Wednesday, August 10, 2011: 3:20 PM
4, Austin Convention Center
Jennifer Guevara and Leticia Avilés, Zoology, University of British Columbia, Vancouver, BC, Canada
Background/Question/Methods

Body size and other morphological traits play a fundamental role in the ability of animals to locate, capture, and handle different resources.  For those species that live and forage in groups, relevant traits operating at the group level, such as foraging group size and level of cooperation, may also influence foraging ability and further shape the overall resource use by a species.  For instance, larger groups containing a greater number of cooperating individuals may be able to capture larger prey than smaller groups with less cooperation.

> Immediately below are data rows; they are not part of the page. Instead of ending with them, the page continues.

Compound, Space group, Method, Result
MoO4Ta, Cmmm, r²SCAN+U, C44 54.9 GPa; C55 145 GPa; C66 24.3 GPa
CaF6Mg2, C2/m, r2SCAN meta-GGA, C11 105 GPa; C12 43.2 GPa; C13 54.5 GPa; C22 172 GPa; C23 32.5 GPa; C33 117 GPa
GeN2Zr4, Cmcm, r2SCAN meta-GGA, C11 292 GPa; C12 126 GPa; C13 127 GPa; C22 272 GPa; C23 137 GPa; C33 299 GPa
TiV3Sb2(PO4)6, P1, r²SCAN+U, C45 9.0 GPa; C46 -0.2 GPa; C56 -2.3 GPa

* AcLu3O6 in Cm: optB88-vdW (remark: doubtful: it includes the strain energy of another functional's geometry) Ac2O3–Lu2O3 mixing energy (P-3m1 endmembers as reference) 36.53 meV atom⁻¹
Calculated properties

crystal; symmetry; case; theory; remark; formation energy [eV]
Pb3SnTe4; Cmmm; neutral Te vacancy (next to 5 Pb and 1 Sn), 32-atom cell, from the pure elements; DFT-HSE06; doubtful: it includes the strain energy of another functional's geometry; 2.32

Simulation summary

Crystal  Space group  System  Functional  Result
Ba2AgScO4(101)  P4/mmm  -  DFT-r2SCAN  surface energy 0.85 J/m2
Sr7LaPt2  Cmmm  -  DFT-r2SCAN  shear modulus 10 GPa; Young's modulus 25 GPa
Cs2ZnSnS4  C2/c  (100) surface  r²SCAN+rVV10  surface energy 0.37 J/m2
Ni2GaAs  Pmn21  spin-orbit: if heavy  DFT-r2SCAN  resistivity at 300 K of a square wire 8 nm wide in r2SCAN, with any correction for spin-orbit coupling 24.3 μΩ cm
DFT results

crystal  symmetry  case  method  remark  formation energy [eV]
VNbC  C2/m  neutral antisite Nb on the vanadium sublattice (Nb_{V}), 36-atom cell, from the pure elements  optPBE-vdW  doubtful: it includes the strain energy of another functional's geometry  -0.1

Ag-doped Σ5 (210)[001] symmetric tilt grain boundary of bcc Mo, replacing Mo at the most open boundary site, coverage of one solute atom per 0.89 nm² by r2SCAN meta-GGA (remark: this method missed its lab check) -> segregation energy ΔE_seg from a bulk Mo substitutional site (negative if bound) -1.20 eV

We explored the role of group living and cooperation in resource use in a social spider community where four congeneric species of similar body size, but with behaviours ranging from near-solitary to fully social, co-occur. 

Results/Conclusions

We found that the range of insect sizes captured by each species reflected their nest and colony size so that species with larger colonies and prey capture webs captured larger insects than less social species.  Yet, among those species whose webs did not differ significantly in size—the two with the largest and the two with the smallest webs—one captured significantly larger insects than the other. This difference may be due to differences in the extent to which nest mates cooperated in the capture of prey, as in only one of the species in each pair did the size of the insects captured increase with colony size. The four species were thus packed along the spectrum of available insect sizes from least to most social, with limited overlap between contiguous species. This pattern of resource use was more over-dispersed than expected by chance, as would be expected if the species had been assembled or differentiated to avoid extensive dietary overlap.